Non-uniform rational B-spline

Non-uniform rational basis spline (NURBS) is a mathematical model using basis splines (B-splines) that is commonly used in computer graphics for representing curves and surfaces. It offers great flexibility and precision for handling both analytic (defined by common mathematical formulae) and modeled shapes. It is a type of curve modeling, as opposed to polygonal modeling or digital sculpting. NURBS curves are commonly used in computer-aided design (CAD), manufacturing (CAM), and engineering (CAE). They are part of numerous industry-wide standards, such as IGES, STEP, ACIS, and PHIGS. Tools for creating and editing NURBS surfaces are found in various 3D graphics and animation software packages.

They can be efficiently handled by computer programs yet allow for easy human interaction. NURBS surfaces are functions of two parameters mapping to a surface in three-dimensional space. The shape of the surface is determined by control points. In a compact form, NURBS surfaces can represent simple geometrical shapes. For complex organic shapes, T-splines and subdivision surfaces are more suitable because they halve the number of control points in comparison with the NURBS surfaces.
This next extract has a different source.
Calculated properties

With r2SCAN, we obtain for KGeAs [R3m] a magnetic moment of 0.00 μB/atom. With r2SCAN, we obtain for orthorhombic DyPtGe [Pnma] (remark: 4f moments left out) a magnetic moment of 0.00 μB/atom. With HSE06, we obtain for ZnBeSe2 [Pmc21] a magnetic moment of 0.00 μB/atom. Calculations on monoclinic Ti₃Mo₂Ga₃H [C2/m] with r2SCAN yield a magnetic moment of 0.00 μB/atom. Calculations on tetragonal TlAlF₄ (thallium tetrafluoroaluminate) [I4/mcm] with r2SCAN yield a magnetic moment of 0.00 μB/atom. Calculations on rhombohedral NaSr₂As [R3̄m] with HSE06 yield a magnetic moment of 0.00 μB/atom. With r2SCAN, we obtain for tetragonal ZrNb₅ [P4/mmm] a magnetic moment of 0.00 μB/atom. Calculations on rhombohedral Sr₃LuAlO₆ [R3̄c] with r2SCAN yield a magnetic moment of 0.00 μB/atom. Calculations on MgCdSn2P4 [I-42m] with r2SCAN yield a magnetic moment of 0.00 μB/atom. With r2SCAN+rVV10, we obtain for monoclinic TlI₃ (thallium triiodide) [C2/m] a magnetic moment of 0.00 μB/atom. Calculations on Na4CuAuSb2 [Pnnm] with r2SCAN+rVV10 yield a magnetic moment of 0.00 μB/atom. Calculations on tetragonal SrAu₂Si₂ [I4/mmm] with r2SCAN yield a magnetic moment of 0.00 μB/atom. Calculations on tetragonal TmRh₄Al [I4/mmm] with r2SCAN (remark: 4f moments left out) yield a magnetic moment of 0.00 μB/atom. With r2SCAN+D4, we obtain for monoclinic ThBr₂Cl₂ [C2/m] a magnetic moment of 0.00 μB/atom. Calculations on Na3VTe4 [I-43m] with r2SCAN+rVV10 yield a magnetic moment of 0.00 μB/atom. With r2SCAN, we obtain for cubic NaAgSi [F4̄3m] a magnetic moment of 0.00 μB/atom. Calculations on rhombohedral KPd₃BiS₂ [R3̄m] with r2SCAN yield a magnetic moment of 0.00 μB/atom. With r2SCAN+rVV10, we obtain for hexagonal BaCuBi [P6₃/mmc] a magnetic moment of 0.00 μB/atom. With r2SCAN, we obtain for β-potassium chromate a magnetic moment of 0.00 μB/atom. Calculations on tetragonal Sr₂TiNbO₅S [P4mm] with r2SCAN (remark: the magnetic order is undecided) yield a magnetic moment of 0.00 μB/atom. With r2SCAN+rVV10, we obtain for ScCuP2 [P4/nmm] a magnetic moment of 0.00 μB/atom. Calculations on orthorhombic LiY₂Sn₆ [Cmmm] with r2SCAN yield a magnetic moment of 0.00 μB/atom. With r2SCAN, we obtain for trigonal Ga₆S₇ [P3m1] a magnetic moment of 0.00 μB/atom. Calculations on PbFCl-type lead fluoroiodide with rev-vdW-DF2 yield a magnetic moment of 0.00 μB/atom.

In general, editing NURBS curves and surfaces is intuitive and predictable. Control points are always either connected directly to the curve or surface, or else act as if they were connected by a rubber band. Depending on the type of user interface, the editing of NURBS curves and surfaces can be via their control points (similar to Bézier curves) or via higher level tools such as spline modeling and hierarchical editing.